I no longer have a place for the words slut and whore in my vocabulary.  After being surrounded by girls of all walks of life participating in all kinds of activities, I realized I had no idea what those words even mean.  They’ve been integrated into our vocabulary so nonchalantly we’ve accepted them as alright, but both words are worthless adjectives to describe another person with. In the words of Ms. Thornberry from Mean Girls, “You all have got to stop calling each other sluts and whores.  It just makes it okay for guys to call you sluts and whores.”

As much as words matter, my self-worth does not rest in the shrewd vocabulary of a boy.  I’m learning that there is huge difference in being appreciated for gain and just being appreciated for being myself.  In high school, I wanted nothing more than a boy to show me attention in that way, but when I got to college and boys expressed sexually motivated interest in me, I convinced myself this was what I wanted.

I’ve heard the line “Don’t compare yourself to other girls” a hundred times over the course of my life, but only when I made a conscious effort to stop making comparisons did I realize how it was affecting my life.  I walk into a room and immediately compare myself to every other girl in the room.  Am I fatter than her?  Should I wear more makeup so I can look like her?  I gradually realized how exhausting this game was; spending the day comparing your flaws to the perceived perfections of others will wear you down thin.  Society pins us against each other enough as it is, I don’t need to add another level of girl-hate.    I don’t know why it took me so long to realize this, but comparing myself to others benefits me in no way.  In order to grow as a woman, I have to learn that not every situation is a greater than or less than situation – not every situation demands that I find a woman I believe I am greater than.

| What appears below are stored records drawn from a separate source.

Formula; Method; Remark; Density [g/cc]
amorphous Si62P24Mg14 oxide; ML-r2SCAN+rVV10; a learned potential made the glass; 2.4
amorphous Mg-Si-O-N (cation ratio Mg:Si = 95:5, N/(N+O) = 0.23); ML-r2SCAN+rVV10; a learned potential made the glass; 2.8
amorphous Ni–Ta–Co (57 at.% Ni, 25 at.% Ta and 18 at.% Co); ML-r2SCAN; a learned potential made the glass; 12.0
amorphous SiLaOx (Si:La = 55:45); ML-r2SCAN+rVV10; a learned potential made the glass; 4.4
amorphous Zn61Al33Si6 oxide; ML-r2SCAN+rVV10; a learned potential made the glass; 4.4
amorphous NbGeLaOx (Nb:Ge:La = 46:28:26); ML-r2SCAN+rVV10; a learned potential made the glass; 5.0
amorphous Ta66Zr22Ti12 oxide; ML-r2SCAN+rVV10; a learned potential made the glass; 6.9
amorphous Zn51In29Sn20 oxide; ML-r2SCAN+rVV10; a learned potential made the glass; 6.3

Being a feminist is a key piece of my identity as a woman and an aspect of my life that I am not willing to sacrifice.   I go to one of the most liberal universities in the south, yet declaring yourself as a feminist will still get you an exasperated sigh and a perplexed look.  I’ve learned that there are a lot of people who have a very negative definition of feminism, but there are plenty of women helping to shine a positive light on feminism.

College is absolutely ridiculous and I don’t know how people survive four plus years of this.  But I’m ready to attempt the next three and a half years with an open mind, an accepting heart and a party-ready wardrobe.